There are currently two problems that preclude perl to take off
as an interactive shell. The grammar and the scoped eval.
The current grammar of Perl5 makes perl as interactive shell
irrealistic. An interactive shell uses a lot of string
literals
that must be quoted in Perl which is very impractical. That
problem will be solved by the ability to dynamically tailor
the perl6 syntax. There is no doubt that a syntax for interactive
use will emerge: redirection
and pipe will be expressed more shortly than comparaison
and bitwise or. We call that "Huffman coding". Currently
attempts (filter, preprocessor...) to build an interactive shell from perl can only be
hacks.
The second problem is the current behavior
is the amnesic eval which against granular interaction
that is the basis of interactivity.

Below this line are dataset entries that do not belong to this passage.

Surrogate-model predictions for known or invented materials:

Within ML-r²SCAN, amorphous germanium-silicon-selenium (18 at.% Ge, 53 at.% Si and 29 at.% Se) (remark: a learned potential made the glass) is found to have a static dielectric constant of 12.9.
Within ML-r²SCAN, a-Al22.4Y17.6O60 (remark: a learned potential made the glass) is found to have a static dielectric constant of 13.0.
amorphous Ge52Bi40Si8 oxide was studied in ML-r²SCAN (remark: a learned potential made the glass), where its static dielectric constant equals 13.7.
Within ML-r²SCAN, a-Mg26.3B14Nb3.5O56.1 (remark: a learned potential made the glass) is found to have a static dielectric constant of 9.2.
a-La34.5Mg4.5Si1.6O59.4 was studied in ML-r²SCAN (remark: a learned potential made the glass), where its static dielectric constant equals 25.3.
a-Hf22Zr13.5O51.6N12.9 was studied in ML-r²SCAN (remark: a learned potential made the glass), where its static dielectric constant equals 23.7.
a-Si24K8.9B3.1Al2.7O61.2 was studied in ML-r²SCAN (remark: a learned potential made the glass), where its static dielectric constant equals 5.20.
Within ML-r²SCAN, a-Zn27.1Ti9.7Sn5.5O57.6 (remark: a learned potential made the glass) is found to have a static dielectric constant of 17.0.
Within ML-r²SCAN, amorphous lanthanum-germanium-tellurium (13 at.% La, 30 at.% Ge and 57 at.% Te) (remark: a learned potential made the glass) is found to have a static dielectric constant of 27.6.
a-Zr26.7Al8O65.3 was studied in ML-r²SCAN (remark: a learned potential made the glass), where its static dielectric constant equals 20.6.
Within ML-r²SCAN, a-Hf21.6Lu15.8Al4.2O29.2N29.2 (remark: a learned potential made the glass) is found to have a static dielectric constant of 20.5.
Within ML-r²SCAN, a-Zn21.3Hf10.2Sn6.5In2.9O59.1 (remark: a learned potential made the glass) is found to have a static dielectric constant of 15.8.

Indeed each line must
be evaluated but the amnesic eval force the user to type unacceptable
long lines.
I explained te problem in
RFC 351:
Beyond the amnesic eval but the grammatical hack I proposed
does not fit in Perl6 syntax.
Anyway, if I read correctly the apocalypse and exegesis.
try { } will be the Perl6 equivalent of the
Perl5 eval { }. I hope that the string eval
eval "" which is not braced will be unscoped
in Perl6. This seems consistent with the general principles
stated for Perl6 syntax
These 2 problems solved, I see no raison that Perl6 won't eventually
become the prevalent interactive shell.